I really do think that if the rules were changed to stop new CLAMs being dug up then there would be less supply, more demand, and an increase in price. I'm surprised you don't. As I understand it, nobody is claiming that stopping the digging wouldn't cause the price to rise. The objection is only whether it is fair to do such a thing.

- Are CLAM holders concerned about future diggings? Since the rate of staking new coins is quite high, in two or three years new dug wallets *should* be irrelevant to the overall economy.

I think the concern is that we don't have two or three years. If the price continues dropping for another year will anyone still be interested in the coin? There are hundreds if not thousands of dead altcoins out there which would be staking nicely if only anyone could be bothered to still have the wallet running.

I personally think that currently we have another more important problem: staking is going very fast (we already have more staked coins than dug ones)

This seems to be a common misconception:

"Staking is like inflation, and inflation is bad"

We feel that inflation is bad, because in the fiat world we put $1000 in a savings account, earn 2% interest on it, but in the mean time the money supply has been inflated 10% by quantitative easing.

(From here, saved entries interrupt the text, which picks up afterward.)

First-principles data

Crystal & Symmetry & Method & Result \\
\hline
BaSrCu$_4$Si$_2$ & P-6m2, no. 187 & r²SCAN & nearest neighbours (Cu–Si) 2.42 Å; nearest neighbours (Sr–Cu) 2.99 Å; nearest neighbours (Ba–Cu) 3.18 Å \\
Ca$_2$MgPt$_2$ & C2/c, no. 15 & r²SCAN & nearest neighbours (Mg–Pt) 2.63 Å; nearest neighbours (Ca–Pt) 3.04 Å \\
CaRhZnSi$_2$ & I-4m2, no. 119 & r²SCAN & nearest neighbours (Si–Si) 2.40 Å; nearest neighbours (Rh–Si) 2.44 Å; nearest neighbours (Zn–Si) 2.44 Å; nearest neighbours (Ca–Si) 3.12 Å \\
Ca$_2$NiPoO$_6$ & P2$_1$/c, no. 14 & r2SCAN+U & nearest neighbours (Po–O) 2.05 Å; nearest neighbours (Ni–O) 2.07 Å; nearest neighbours (Ca–O) 2.33 Å \\
CsPrMo$_2$O$_8$ & Pccm, no. 49 & r²SCAN & nearest neighbours (Mo–O) 1.72 Å; nearest neighbours (Pr–O) 2.42 Å; nearest neighbours (Cs–O) 3.14 Å \\
Ni$_6$SnTeSe & I4mm, no. 107 & r²SCAN & nearest neighbours (Ni–Se) 2.32 Å; nearest neighbours (Ni–Te) 2.54 Å; nearest neighbours (Ni–Ni) 2.60 Å; nearest neighbours (Ni–Sn) 2.60 Å \\
LiCuPu$_2$O$_8$ & Cmmm, no. 65 & r2SCAN+U & nearest neighbours (Pu–O) 1.84 Å; nearest neighbours (Cu–O) 1.87 Å; nearest neighbours (Li–O) 1.94 Å \\
Cs3CeAc3Se8 & R-3m & r2SCAN+rVV10 & nearest neighbours (Ce–Se) 2.89 Å; nearest neighbours (Ac–Se) 3.10 Å; nearest neighbours (Cs–Se) 3.63 Å \\
Sc$_4$AgZn$_3$ & P4/mmm, no. 123 & r²SCAN & nearest neighbours (Sc–Zn) 2.88 Å; nearest neighbours (Sc–Ag) 2.95 Å \\
NaIBr4 & C2/c & r2SCAN+rVV10 & nearest neighbours (I–Br) 2.65 Å; nearest neighbours (Na–Br) 2.91 Å \\
LuScO$_3$ & P6$_3$cm, no. 185 & r²SCAN & nearest neighbours (Sc–O) 2.03 Å; nearest neighbours (Lu–O) 2.24 Å \\
Ac$_2$NiSnO$_6$ & P2$_1$/c, no. 14 & r2SCAN+U & nearest neighbours (Sn–O) 2.06 Å; nearest neighbours (Ni–O) 2.09 Å; nearest neighbours (Ac–O) 2.52 Å \\
Tl$_3$SrZn$_2$F$_9$ & P-3m1, no. 164 & r²SCAN & nearest neighbours (Zn–F) 1.99 Å; nearest neighbours (Sr–F) 2.38 Å; nearest neighbours (Tl–F) 2.82 Å \\
Ba$_4$SrLa$_3$Te$_8$ & R-3m, no. 166 & r2SCAN+rVV10 & nearest neighbours (La–Te) 3.27 Å; nearest neighbours (Sr–Te) 3.30 Å; nearest neighbours (Ba–Te) 3.43 Å \\
RbCu$_4$S$_3$ & P4/mmm, no. 123 & r²SCAN & nearest neighbours (Cu–S) 2.30 Å; nearest neighbours (Rb–S) 3.44 Å \\
Rb$_2$PbPaSe$_4$ & P2/m, no. 10 & r2SCAN+rVV10 & nearest neighbours (Pa–Se) 2.83 Å; nearest neighbours (Pb–Se) 3.06 Å; nearest neighbours (Rb–Se) 3.35 Å \\
NpPuBr$_5$ & P2$_1$/m, no. 11 & r2SCAN+rVV10 & nearest neighbours (Np–Br) 2.93 Å; nearest neighbours (Pu–Br) 2.99 Å \\
Sr$_4$MnAs$_4$ & P4$_2$/nmc, no. 137 & r2SCAN+rVV10 & nearest neighbours (Mn–As) 2.42 Å; nearest neighbours (Sr–As) 3.17 Å \\
Mg4RhAg & P4/mmm & r²SCAN & nearest neighbours (Mg–Rh) 2.69 Å; nearest neighbours (Mg–Ag) 2.83 Å \\
Pr2Si2O7 & P21/c & r²SCAN & nearest neighbours (Si–O) 1.61 Å; nearest neighbours (Pr–O) 2.30 Å \\
Sr3LaMn4O12 & P-42m & r2SCAN+U & nearest neighbours (Mn–O) 1.92 Å; nearest neighbours (La–O) 2.55 Å; nearest neighbours (Sr–O) 2.59 Å \\
Mg$_8$Ga$_2$Al & Immm, no. 71 & r²SCAN & nearest neighbours (Mg–Ga) 2.82 Å; nearest neighbours (Mg–Al) 2.95 Å; nearest neighbours (Mg–Mg) 2.99 Å \\
NbNiCuZn & P4mm & r²SCAN & nearest neighbours (Ni–Zn) 2.48 Å; nearest neighbours (Cu–Zn) 2.54 Å; nearest neighbours (Nb–Ni) 2.67 Å \\
K$_2$MnBr$_4$Cl$_2$ & C2/m, no. 12 & r2SCAN+U+rVV10 & nearest neighbours (Mn–Cl) 2.28 Å; nearest neighbours (Mn–Br) 2.48 Å; nearest neighbours (K–Cl) 3.20 Å \\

When CaH2F4 (010) in Fddd (film 7.5 angstroms in thickness) is calculated with DFT (LDA), the IP is 8.70 eV.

{"formula": "single Rh atom on suspended graphene with a hexavacancy (one C6 ring missing) whose 6 rim atoms are each saturated with one H", "xc": "rev-vdW-DF2 on r2SCAN+rVV10 geometries", "remark": "not checked against measurements", "Eb for penetration through the sheet, from the landing site [eV]": 0.84}
{"formula": "Cr adatom on free-standing 1L 1H-WS2 with a V_W + 3V_S defect complex of adjacent sites, cut from the upper face", "xc": "HSE06+rVV10 on r2SCAN+rVV10 geometries", "remark": "not checked against measurements; leaving the opening costs more", "through-sheet diffusion barrier from above, starting at the landing site [eV]": 0.13, "bottom-to-top penetration barrier (Eb) from the as-landed adsorbed state [eV]": 0.06}
{"formula": "one W adatom on free-standing monolayer 1H-MoS2 with a 21.8° pentagon/heptagon tilt grain boundary (Mo-Mo bonded)", "xc": "r2SCAN+rVV10", "remark": "not checked against measurements; a trap on the path costs more to leave; leaving the opening costs more", "Eb for penetration through the sheet, from the landing site [eV]": 0.45}
{"formula": "Zn single atom + V_S(top) + V_S(bottom), nearest pair, in free-standing 1T-SnS2 monolayer", "xc": "rev-vdW-DF2 on r2SCAN+rVV10 geometries", "remark": "not checked against measurements", "Eb for penetration through the sheet, from the landing site [eV]": 0.69}
{"formula": "one K adatom on unsupported graphene with a tri-vacancy", "xc": "rev-vdW-DF2 on r2SCAN+rVV10 geometries", "remark": "not checked against measurements", "Eb for penetration through the sheet, from the landing site [eV]": 4.33}
{"formula": "Ga (single atom) / pristine free-standing graphene", "xc": "RPBE on r2SCAN+rVV10 geometries", "remark": "not checked against measurements", "Eb for penetration through the sheet, from the landing site [eV]": 9.40}
{"formula": "one Na atom on defect-free freestanding single-layer InSe", "xc": "rev-vdW-DF2 on r2SCAN+rVV10 geometries", "remark": "not checked against measurements", "Eb for penetration through the sheet, from the landing site [eV]": 2.28}
{"formula": "one Hf atom on a free-standing trigonal-prismatic (1H) WS2 monolayer with two adjacent S top-bottom pairs missing", "xc": "RPBE on r2SCAN+rVV10 geometries", "remark": "not checked against measurements; leaving the opening costs more", "Eb for penetration through the sheet, from the landing site [eV]": 3.57}
{"formula": "Bi single atom + V_S(top) in free-standing GaS monolayer", "xc": "rev-vdW-DF2 on r2SCAN+rVV10 geometries", "remark": "not checked against measurements; may not be converged", "through-sheet diffusion barrier from above, starting at the landing site [eV]": 3.63, "bottom-to-top penetration barrier (Eb) from the as-landed adsorbed state [eV]": 1.43}
{"formula": "single Li atom on freestanding 1H-WSe2 monolayer with an Se divacancy formed by removing the top and bottom Se atoms of one column", "xc": "RPBE on r2SCAN+rVV10 geometries", "remark": "not checked against measurements; the path crosses beside the opening", "Eb for penetration through the sheet, from the landing site [eV]": 3.47}
{"formula": "one Ir adatom on free-standing monolayer 1H-MoS2 with a 21.8° pentagon/heptagon tilt grain boundary (S-S bonded)", "xc": "r2SCAN+rVV10", "remark": "not checked against measurements; the path didn't fully converge; a trap on the path costs more to leave; assumes that the spin changes freely; leaving the opening costs more", "Eb for penetration through the sheet, from the landing site [eV]": 0.81}
{"formula": "one Ni atom on a substrate-free 1H-WSe2 single layer with an isolated Se vacancy in the upper atomic plane of Se", "xc": "r2SCAN+rVV10", "remark": "not checked against measurements; the path crosses beside the opening", "through-sheet diffusion barrier from above, starting at the landing site [eV]": 2.89, "bottom-to-top penetration barrier (Eb) from the as-landed adsorbed state [eV]": 1.16}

{"compound": "Sr₃NiH₂O₃", "space_group": "#127", "method": "r2SCAN", "magnetic moment [μ_B/atom]": 0.0}
{"compound": "Rb₃RhH₄", "space_group": "#139", "method": "HSE06", "calculated Eg (direct) [eV]": 2.10}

According to r²SCAN, CuNi6Ge in P-6m2 has a density of states within about 0.2 eV of the Fermi level of 0.945 states/eV per atom, a spin polarisation near the Fermi level of -60.90 % and a largest spin moment on one atom of 0.424 μB.

According to MACE-MPA-0 (machine-learned potential), BiHfBa2O6 in P-1 ((010) in-plane biaxial strain of -1.6%) (remark: doubtful) has an energy relative to the unstrained cell of 5.722 meV/atom and a mean in-plane stress, positive in tension of -3.636 GPa.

Calculated properties

At the RPA@PBEsol level, Co<sub>9</sub>MoV<sub>2</sub> (space group P-3m1, #164) (remark: doubtful: it includes the strain energy of another functional's geometry) shows a formation energy of -0.04 eV atom⁻¹.
According to GGA-PBEsol, Be<sub>3</sub>Hg<sub>2</sub>S<sub>6</sub>Zn (space group P3m1, #156) has a formation energy of -0.64 eV atom⁻¹.
According to optB86b-vdW, CdNSY (space group R-3m, #166) (remark: doubtful: it includes the strain energy of another functional's geometry) has a formation energy of -0.87 eV atom⁻¹.
According to PET-OMat-S (machine-learned potential), SnGeSi3 (space group R3m) has a formation energy of 0.11 eV atom⁻¹.
According to RPA@r²SCAN, CaCuGaLa (space group F-43m, #216) has a formation energy of -0.31 eV atom⁻¹.
At the MACE-MPA-0 (machine-learned potential) level, Ti3PtN (space group Pm-3m) shows a formation energy of -1.23 eV atom⁻¹.
According to vdW-DF-cx, orthorhombic LaInO3 (space group Pnma) (remark: doubtful: it includes the strain energy of another functional's geometry) has a formation energy of -2.71 eV atom⁻¹.
At the MACE-MPA-0 (machine-learned potential) level, Hf<sub>2</sub>N<sub>2</sub>S (space group Immm, #71) shows a formation energy of -1.79 eV atom⁻¹.
According to PET-OMat-S (machine-learned potential), ScMo2B6 (space group P6/mmm) has a formation energy of -0.57 eV atom⁻¹.
At the r²SCAN level, Ag<sub>2</sub>InO<sub>4</sub>Sc (space group P-3m1, #164) shows a formation energy of -1.90 eV atom⁻¹.
According to HSE, SnSiGe5C (space group Pm) has a formation energy of 0.36 eV atom⁻¹.
At the r²SCAN level, RbKO (space group R-3m) shows a formation energy of -1.14 eV atom⁻¹.
According to RPA@r²SCAN, Al<sub>2</sub>N<sub>4</sub>SnZn (space group Pm, #6) has a formation energy of -0.78 eV atom⁻¹.
According to PET-MAD-S 1.6 (machine-learned potential), GePtTi (space group P-62m, #189) has a formation energy of -0.80 eV atom⁻¹.
At the HSE level, Al<sub>8</sub>As<sub>3</sub>N<sub>5</sub> (space group I-4m2, #119) (remark: doubtful: it includes the strain energy of another functional's geometry) shows a formation energy of -0.71 eV atom⁻¹.
At the optB86b-vdW level, Al<sub>2</sub>AuBa<sub>2</sub> (space group R-3m, #166) (remark: doubtful: it includes the strain energy of another functional's geometry) shows a formation energy of -0.39 eV atom⁻¹.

DFT results

crystal  method  remark  log10 of the rate constant for desorption in s⁻¹ at 200 °C  log10 of the rate constant for desorption in s⁻¹ at 300 °C  log10 of the rate constant for desorption in s⁻¹ at 400 °C
Mo(C₆H₆)(CO)₃* on Mo(110)  detailed balance with unit sticking on rev-vdW-DF2  this method missed its lab check on binding energies  -36.5  -26.6  -19.6
adsorbed cyclo-CH₂CH₂CH₂CHCH on the (10-15) surface of ruthenium  detailed balance with unit sticking on rev-vdW-DF2  this method missed its lab check on binding energies  -3.2  0.4  2.9
cyclo[C(CH2)CHCHCHCH] adsorbed on Ir(211)  detailed balance with unit sticking on optB88-vdW//rev-vdW-DF2  the same calculation in rev-vdW-DF2 missed its lab check on binding energies  -21.6  -14.5  -9.6
MoOCl₂ on Si-terminated tetragonal MoSi₂(112)  detailed balance with unit sticking on optB88-vdW//rev-vdW-DF2  the same calculation in rev-vdW-DF2 missed its lab check on binding energies; some starts fell apart, so it may be short-lived  -22.6  -15.4  -10.4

HSE03 gives RbCdP (P-6m2) (with the lattice vectors of CsCdP) a calculated band gap of 0.4 eV.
DFT results

## gallium(III) antimonide, at 8 GPa
GGA-PBEsol results
bulk modulus: 87 GPa
experiment: GaSb (4-coordinated, F-43m) at ambient pressure: bulk modulus 56.1 GPa

## CaCuP (#194)
PBE+D3(BJ) results
remark: doubtful
density of states within about 0.2 eV of the Fermi level: 0.101 states/eV per atom

## TiW$_2$ (#139)
GGA-PBEsol results
calculated band gap: 0.00 eV

## LiAlSi (#216), -1% biaxial strain in the (110) plane
DFT-LDA results
volume: 16.6 Å³ per atom
experiment: unstrained LiAlSi (F-43m): volume 17.38 Å³/atom (diffraction)

## beryllium (#194), at 4.5 GPa
r2SCAN+D4 results
density of states within about 0.2 eV of the Fermi level: 0.054 states/eV per atom

## body-centered cubic elemental rubidium, at 2 GPa
PET-OMAD-S (machine-learned potential) results
bulk modulus: 8 GPa
experiment: Rb (bcc, Im-3m) at ambient pressure: bulk modulus 2.5 GPa

## C15 SrRh$_2$
PET-OMat-S (machine-learned potential) results
energy of formation: -0.23 eV per atom

## SrLiP (#194)
PET-OMAD-S (machine-learned potential) results
volume: 21.5 Å³ per atom

## NbRuNiSi2 (I-4m2), on the lattice of ZrRuNiSi2
WC results
density of states within about 0.2 eV of the Fermi level: 0.569 states/eV per atom

## L10 titanium monoaluminide, at 8 GPa
GGA-PBEsol results
volume: 14.9 Å³ per atom

## Li2MgPb (Fm-3m)
WC results
calculated band gap: 0.00 eV

## Mo$_2$NbCN$_2$ (#107)
r²SCAN results
density: 8.326 g/cm³
mean distance to the nearest neighbour: 2.087 Å
lattice constant a: 3.025 Å
lattice constant c: 14.16 Å
mean distance from the Mo site to its 6 nearest neighbours: 2.274 Å

## rutile-type silicon(IV) oxide
GGA-PBEsol results
remark: without LO-TO splitting
top optical phonon: 926 cm⁻¹
experiment: highest zone-centre phonon 967 cm⁻¹ (rutile (stishovite), Raman scattering)

## delta-Al$_3$Ni$_2$, +1% uniaxial strain along [0001]
WC results
calculated band gap: 0.00 eV

## antifluorite dilithium telluride, -1.2% uniaxial strain along [111]
GGA-PBEsol results
mean electron mass: 0.34 electron masses

## Li$_2$PtGa (#216)
GGA-PBEsol results
bulk modulus: 93 GPa

## fcc lanthanum metal (#225)
PET-OMAD-S (machine-learned potential) results
volume: 33.8 Å³ per atom
experiment: volume 37.13 Å³/atom (diffraction)

## CaGaSiH (P3m1)
HSE results
calculated band gap: 0.62 eV

## wurtzite zinc monosulfide, +2.25% biaxial strain in the (0001) plane
GW (G0W0@PBE) results
calculated smallest direct gap: 3.325 eV
experiment: unstrained ZnS (2H, P63mc): band gap 3.91 eV (2 K, gap at Gamma)

## TiCd (#129), +3% biaxial strain in the (001) plane, other dimensions held
rev-vdW-DF2 results
remark: doubtful
energy relative to the unstrained cell: 18.96 meV/atom

## fluorite-type SrCl2 (Fm-3m), at 1 GPa
GGA-PBEsol results
Poisson's ratio (Hill average): 0.337
longitudinal speed of sound in a polycrystal: 4.417 km/s
transverse speed of sound in a polycrystal: 2.192 km/s
elastic Debye temperature: 244.5 K
experiment: SrCl2 (fluorite, Fm-3m) at ambient pressure: Poisson's ratio 0.328 (300 K, Hill average from single-crystal constants, resonance), longitudinal speed of sound 4.122 km/s, transverse speed of sound 2.168 km/s (single crystal, 300 K, isotropic Hill average from single-crystal elastic constants, ultrasonic pulse), Debye temperature 236.7 K (298 K, from elastic constants, from Hill average velocities, Brillouin scattering elastic constants)

## TiWIrCu (#99)
GGA-PBEsol results
volume: 14.3 Å³ per atom

## NaPCO (#160)
SevenNet-0 (machine-learned potential) results
remark: without LO-TO splitting
top optical phonon: 1851 cm⁻¹

## half-Heusler ZrCoSb (F-43m)
DFT-LDA results
volume: 17.8 Å³ per atom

First-principles data

At the r²SCAN level, tetragonal ScPb2VO6 (#123) shows an a of 4.007 Å, a c-axis lattice parameter of 7.876 Å, a density of 7.960 g/cc and an average nearest-neighbour interatomic distance of 2.087 Å.

According to HSE, monoclinic Ba3In2As2P2 (#8) (+1.5% equibiaxial strain in (001)) has an a of 15.18 Å, a b lattice parameter of 4.495 Å, a c-axis lattice parameter of 10.94 Å, a density of 4.830 g/cc, an average nearest-neighbour interatomic distance of 2.788 Å and a shortest Ba nearest-neighbour distance of 3.108 Å.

Computed values

Within r²SCAN+rVV10, La3BiS2 in P-3m1 is found to have a compression modulus of 73 GPa. Within DFT-r2SCAN, iron monoaluminide (FeAl) in No. 123 is found to have a compression modulus of 110 GPa. When FeAl (B2, Pm-3m) is measured, the bulk modulus is 152 GPa. Within r²SCAN+D4, GeSb4Te4 in No. 164 is found to have a compression modulus of 34 GPa. K2NaAlAs2 in No. 72 was studied in r²SCAN+rVV10, where its compression modulus equals 27 GPa.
Simulation summary

- trigonal copper nickel telluride CuNi<sub>3</sub>Te<sub>8</sub> (space group P-3m1): r2SCAN+rVV10 mass density 7.68 g cm⁻³, energy relative to competing phases 14 meV atom⁻¹, atomisation energy per atom 3.42 eV/atom, DOS at E<sub>F</sub> 0.46 per eV per atom
- CsK2SiF7 (space group P4/mbm): r2SCAN+rVV10 mass density 3.63 g cm⁻³, atomisation energy per atom 4.62 eV/atom
- monoclinic Nb<sub>32</sub>Ge<sub>15</sub>C (space group Cm): r2SCAN meta-GGA mass density 8.35 g cm⁻³, atomisation energy per atom 6.13 eV/atom, DOS at E<sub>F</sub> 0.387 per eV per atom
- orthorhombic magnesium carbide MgC<sub>7</sub> (space group Cmmm): r2SCAN meta-GGA mass density 2.52 g cm⁻³, energy relative to competing phases 216 meV atom⁻¹, atomisation energy per atom 6.66 eV/atom, DOS at E<sub>F</sub> 0.18 per eV per atom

Calculations on Cd4SeTe2S [Pm] with BLYP (remark: doubtful: it includes the strain energy of another functional's geometry) yield a ΔE<sub>mix</sub> vs. Amm2 Cd<sub>4</sub>SeTe<sub>3</sub> and Amm2 Cd<sub>4</sub>SeS<sub>3</sub> of 26.27 meV/atom.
compound  space group  case  theory  net magnetization [μB/atom]
Zn2Cr3AlSe8  #166  -  HSE12  0.64
ScCo4Sb2  #136  (100) face, thickness t = 10.9 Å  HSEsol  1.01
WCo8  #139  (001) face, thickness t = 7.0 Å  HSE06 hybrid DFT  1.46
MnFeSi  #189  (10-10) face, thickness t = 16.4 Å  r2SCAN meta-GGA  1.73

DFT results

Cu₄O₄SSe₃Y₄ (P4mm); r²SCAN; calculated minimum direct energy gap 1.815 eV
C₄Si₃Ti (Pmm2), +1% biaxial strain in the (001) plane, other dimensions held; HSE06; calculated minimum direct energy gap 2.340 eV
In6NP4As (R3), +1% biaxial strain in the (0001) plane; r2SCAN0; calculated minimum direct energy gap 1.317 eV
AlGaSSe (P3m1), -3% biaxial strain in the (0001) plane; r2SCAN+D3(BJ); calculated minimum direct energy gap 2.771 eV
## SnZnO2 (P21/m)
r²SCAN+D3(BJ) results
atomic volume: 14.7 Å3/atom

## Ni2Ag2In5Bi (P3m1)
DFT (r2SCAN) results
a-axis length: 4.536 angstrom
cell length c: 11.87 angstrom
crystallographic density Dx: 8.759 g/cm^3
average nearest-neighbor distance ⟨dNN⟩: 2.764 angstrom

Our $1002 now has less buying power than it had before. It is a smaller percentage of the total money supply.

This is even true with PoW coins like DogeCoin. Miners get to earn block rewards forever. We buy a million DOGE, save it, and every day our million DOGE represents a smaller and smaller percentage of the money supply.

However! For PoS coins this isn't the case. We buy 1000 CLAMs, and it's 0.1% of the 1 million total money supply, say. If there's no digging, and only staking, then a year later another 500k CLAMs have been staked. But we have staked 500 of that 500k, since we are 0.1% of the staking weight. So now we have 1500 of the 1.5 million supply, and still have 0.1% of the total money supply. Sure, assuming a constant market cap the price will have decreased by 50%, but our holdings have increased by 50% too, so our net worth in CLAM has remained constant.

In this way staking is NOT the same as the inflation we see in USD, BTC, or DOGE, since the newly created coins are shared out to existing holders in proportion to their holdings.

and it seems to push owners to hoard CLAMS and hold them indefinitely.

but it shouldn't. Staking is "running to stay still". The only people you will be overtaking are those who aren't running (staking). I mean, staking isn't some magic wealth creation system. If everyone is staking, where does all that extra value come from? It doesn't. It increases the money supply while decreasing the per-unit value of that supply.

It's not value destruction as long as the economy is growing with the money supply, but exactly what economy is there underneath CLAM? I suppose a couple gambling sites could constitute an economy in the broadest measure of the word, but unless those sites grow their gambling base at the same rate as CLAM inflation, isn't inflation devaluing the coin? Perhaps CLAMs' ultimate weakness is its low utility. You just can't do much with it. Unless a (more robust) economy springs up around the coin, the current inflation rate is bound to devalue it relative to other currencies.